There are other examples as well but these make my point I think.

Notice, none of what I wrote here refers to the actual reasoning behind the contraception issue. Yet I would argue that throughout the framing usually trumped the reasoning pro and con.

2. Republican and right wing framing seeks to separate the heart from the mind. If they can do this they make their side a moral crusade where facts get lost.  It’s an old tactic and an effective one.  Remember “values voters?”  The implication is that they have “values” and the rest of us need to get some.  And so on.  The successful counter attack by decent Americans UNITED heart and mind.  It did not stay at the level of wonkishness, debating the pros and cons of different approaches to contraception although it did not ignore it.  It also made it a moral issue of women’s control over their bodies and lives.

We can do this because, not to put too fine a spin on it, usually it is progressives who have the moral position.  usually the right wing is the party of domination and oppression.  We need to make that point clear over and over.  I explore this in a post on Beliefnet that looked at how right wingers could come to abandon their beliefs, including stories from my own past. My argument is that the biggest barrier to getting them to adopt a more humane approach is to get through to their hearts, not their minds. Intellectual understanding grows best after the heart has begun to open.
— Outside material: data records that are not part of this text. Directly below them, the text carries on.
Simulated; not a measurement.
{"formula": "CsAuTe", "space_group": "Pmma", "property": "orbital make-up of the electronic states", "method": {"name": "r²SCAN+rVV10, with Löwdin's projections of the states", "program": "our DFT code", "known_error": "In our tests on 61 crystals, our DFT code and VASP agreed within 0.05 eV on a centre and 1 point on a share nine times in ten, but another choice of orbitals often changes a share by 10 to 60% of itself, and typically moves a centre by 0.1 eV, or by 0.3 for an early metal's d and 0.7 for a metal's p."}, "notes": ["Our DFT code projects the states on free atoms' orbitals, made orthogonal by Löwdin's method, and our own script averages over energy, so counts and shares are approximate.", "A shell's centre is the mean energy of the middle 80% of its filled states, over all its element's atoms, and its marks are the means around their 10% and 90% points. Its count includes its share of the bonds, so a formally empty shell has one too.", "Energies are from the valence-band top, and states are counted down to −12 eV, or −17 for Cs 5p, Te 5s and Te 5p. A shell may have gaps between its marks, so its centre is a mean and needn't be a level. Weight in a distant band can pull a mark far out, and the centre too.", "The shares of the highest filled and the lowest empty state are means over any states that are degenerate with them. Those within 0.3 eV can differ, since a flatter band nearby can outweigh that state.", "The empty d shell of Cs isn't projected on, so the other atoms' shares take in part of that weight.", "These states are calculated without spin–orbit coupling, which would split Au 5d, Cs 5p and Te 5p.", "The remaining notes are on the crystal's structure and ground state.", "The gap in r²SCAN+rVV10 is typically 20 to 30% too narrow, by our tests.", "With spin–orbit coupling a gap in r²SCAN+rVV10 is usually too narrow, so it needn't be nearer the real one than the gap without."], "caution": "Some of these results are doubtful; see the notes after them.", "structure": {"cell": {"a": 6.049, "b": 5.32, "c": 7.251}, "sites": [["Cs", "2e", 0.25, 0, 0.2883], ["Au", "2b", 0, 0.5, 0], ["Te", "2f", 0.25, 0.5, 0.7054]], "relaxed_in": "r²SCAN+rVV10", "starting_structure": "a calculated one from the Materials Project"}, "values": {"filled_shells": {"Cs 5p": {"electrons_per_atom": 6.0, "centre_eV": -8.78, "lower_mark_eV": -9.0, "upper_mark_eV": -8.6}, "Au 5d": {"electrons_per_atom": 9.8, "centre_eV": -3.65, "lower_mark_eV": -4.9, "upper_mark_eV": -2.4}, "Te 5s": {"electrons_per_atom": 1.8, "centre_eV": -10.78, "lower_mark_eV": -11.4, "upper_mark_eV": -7.0}, "Te 5p": {"electrons_per_atom": 4.8, "centre_eV": -1.94, "lower_mark_eV": -4.8, "upper_mark_eV": -0.6}}, "shares_within_0.3_eV_of_the_valence_band_top_percent": {"Te 5p": 78, "Au 5d": 16, "the rest": 5}, "shares_within_0.3_eV_of_the_conduction_band_bottom_percent": {"Te 5p": 7, "Te 5s": 1, "Au 5d": 1, "the rest": 91}, "shares_of_the_highest_filled_state_percent": {"Te 5p": 86, "Au 5d": 13, "the rest": 1}, "shares_of_the_lowest_empty_state_percent": {"Te 5s": 1, "the rest": 99}}, "ground_state": {"method": "r²SCAN+rVV10", "program": "our DFT code", "energy_above_hull_meV_per_atom": 0, "magnetic_order": "none"}, "notes_on_the_results": {"notes": ["The highest energy at which Cs 5p holds most of the states is −8.53 eV, and the next band begins 2.85 eV above that.", "The rest of the states lies in shells that aren't named, such as most elements' outer s, or in no orbital, as between the atoms. At the conduction-band bottom it is so large that the named shells are a poor description. Most metals' empty p shells aren't projected on, so their neighbours' counts and shares take in part of that weight.", "The remaining notes are on the crystal's structure and ground state.", "The crystal's relaxation moved far from the starting structure.", "Learned potentials relaxed some other structures of this formula and put them higher, and DFT didn't calculate them, so one may still be lower."]}, "run_times": {"this_property": ["Our DFT code, r²SCAN+rVV10 single point with density of states (6 atoms, 80 k-points, 792-point k-mesh for the density of states): 13 s on 16 vCPUs (AMD EPYC)."]}}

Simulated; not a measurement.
{"formula": "ScHf5Si4", "space_group": "P4/m", "property": "Bader charges", "method": {"name": "r²SCAN, with Bader's analysis of the density", "program": "our DFT code", "known_error": "In our tests on over 100 crystals, our DFT code's and VASP's mean charges of an element differed by 0.01 e in the median, and by about 0.3 e at most, in perchlorates, where our DFT code's match a calculation with all the electrons."}, "notes": ["Sites are numbered by element in the order of the structure's list, and are given only where an element's atoms differ by 0.05 e or more.", "A Bader charge is not an oxidation state: in a salt it's usually smaller, and in an alloy it also counts how the atoms share the space.", "Our own script averages the atoms' charges, and gives any maximum of the density on a bond between two like atoms of a non-metal or metalloid to those atoms.", "Electrons between the atoms, as in an electride, count as an atom's unless the density has a maximum there.", "The values leave out spin–orbit coupling."], "caution": "The crystal's structure or ground state is in some doubt; see the notes after the results.", "structure": {"cell": {"a": 7.01, "c": 3.679}, "sites": [["Sc", "1a", 0, 0, 0], ["Hf", "1c", 0.5, 0.5, 0], ["Hf", "4k", 0.1753, 0.3313, 0.5], ["Si", "4j", 0.1237, 0.624, 0]], "relaxed_in": "r²SCAN", "starting_structure": "a calculated one from the Materials Project"}, "values": {"mean_charges_e": {"Sc": 1.38, "Hf": 1.12, "Si": -1.74}, "charges_of_unlike_sites_e": {"Hf1": 0.97, "Hf2": 1.16}, "mean_basin_volumes_Å3": {"Sc": 11.7, "Hf": 16.4, "Si": 21.8}}, "ground_state": {"method": "r²SCAN", "program": "our DFT code", "energy_above_hull_meV_per_atom": 26, "magnetic_order": "ferromagnetic"}, "notes_on_the_results": {"notes": ["The remaining notes are on the crystal's structure and ground state.", "DFT often gives a metal weak moments that the real one lacks, so this one's may not be real."]}, "run_times": {"this_property": ["Our DFT code, r²SCAN single point with Bader charges (10 atoms, 450 k-points, spin-polarised): 33 s on 16 vCPUs (AMD EPYC)."]}}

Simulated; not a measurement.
{"formula": "CaMnTe2", "space_group": "P-3m1", "property": "electric field gradients and quadrupole couplings", "method": {"name": "r²SCAN+rVV10", "program": "dft", "known_error": "In our tests on 74 crystals, none a known magnet or with a U, 83 quadrupole couplings lay typically 10% from the measured ones, but small ones can be far off, and in four salts with nearly degenerate d orbitals Fe's Mössbauer splittings were mostly 1.6 to 3 times too large."}, "notes": ["The gradients are for atoms at rest. Vzz is the tensor's principal value of largest size. A coupling is the size of eQVzz/h, for the isotope's tabulated quadrupole moment Q (Stone, IAEA, INDC(NDS)-0833, 2021).", "Spin–orbit coupling is left out, which can move the gradients at and beside Te. In our tests it moved some heavy elements' by next to nothing, and Bi's in Bi₂Se₃ by over half.", "The gradients are those of the magnetic state, whose order, uneven filling of the orbitals or slight distortion can give a site a gradient or an asymmetry that the structure's symmetry forbids. Where it makes a site's atoms differ, the largest is given. An NQR line leaves out the hyperfine field of that order, which would split it.", "The remaining notes are on the crystal's structure and ground state.", "Without a U, the gap in r²SCAN+rVV10 of a compound with moments on an open d shell can be several times too narrow.", "r²SCAN+rVV10 can choose the wrong magnetic order, or give one to a crystal that really has none."], "caution": "Some of these results are doubtful; see the notes after them.", "structure": {"cell": {"a": 4.265, "c": 7.151}, "sites": [["Ca", "1a", 0, 0, 0], ["Mn", "1b", 0, 0, 0.5], ["Te", "2d", "1/3", "2/3", 0.2749]], "relaxed_in": "r²SCAN+rVV10", "starting_structure": "a calculated one from the Alexandria database"}, "values": {"sites": {"Ca": {"Vzz_1e21_V_per_m2": -0.76, "asymmetry": 0.01, "isotope": "43Ca", "quadrupole_coupling_size_MHz": 0.753, "highest_NQR_line_MHz": 0.161}, "Mn": {"Vzz_1e21_V_per_m2": -0.31, "asymmetry": 0.09, "Vzz_axis": "along c", "isotope": "55Mn", "quadrupole_coupling_size_MHz": 2.47, "highest_NQR_line_MHz": 0.739}, "Te": {"Vzz_1e21_V_per_m2": -0.49, "asymmetry": 0.92}}}, "ground_state": {"method": "r²SCAN+rVV10", "program": "dft", "energy_above_hull_meV_per_atom": 60, "magnetic_order": "antiferromagnetic"}, "notes_on_the_results": {"notes": ["By Löwdin's projections, Mn's d orbitals hold 5.36 electrons, and dxy + dx²−y² − (dxz + dyz)/2 − dz² is 0.00, with z along the axis of Vzz. These counts move charge from anions to cations, so they compare only between sites with like neighbours, and to about 0.03 electron. A positive imbalance makes Vzz more positive, but uneven p orbitals, which aren't counted, often outweigh it.", "Where the asymmetry is near 1, Vzz's sign and axis say little."]}, "run_times": {"this_property": ["r²SCAN+rVV10 single point with electric field gradients (16 atoms, 144 k-points, spin-polarised): 33 s on 16 vCPUs (AMD EPYC).", "r²SCAN+rVV10 single point (16 atoms, 144 k-points, spin-polarised): 54 s on 16 vCPUs (AMD EPYC).", "Together these used 23 vCPU-minutes."]}}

A number of very perceptive philosophers have long pointed out that reason does not rule, what David Hume called the “passions” does.  By “passions” Hume meant our hearts and secondarily, our emotions.  Reason is a tool that cannot on purely reasonable terms even tell whether life is better than nonlife.  In Star Trek as I remember, Spock, the supremely rational member of the starship Enterprise’s crew, had to go into an irrational mating frenzy in order to reproduce.  There was great insight in that episode.  Reason is powerless unless connected to our “passions” and from a spiritual perspective the most powerful of all is the heart.

And now to explicitly Pagan issues.

3. Our conservative and right wing Christian opponents try and frame their position to give them the upper hand.  One of their most effective methods is to point to violence and crime and argue that it is fear of God that keeps people well behaved. This is a frame that once accepted makes it difficult to prevail.  Consequently it is vital to not accept their frame, and turn it against them while offering a better and bigger frame. I describe this in my Beliefnet post of a while back, A Pagan lesson for an evangelical.

This blog grew out of my  most recent Beliefnet post which also discusses this issue, and suggests our looking at the work of George Lakoff to better understand these issues.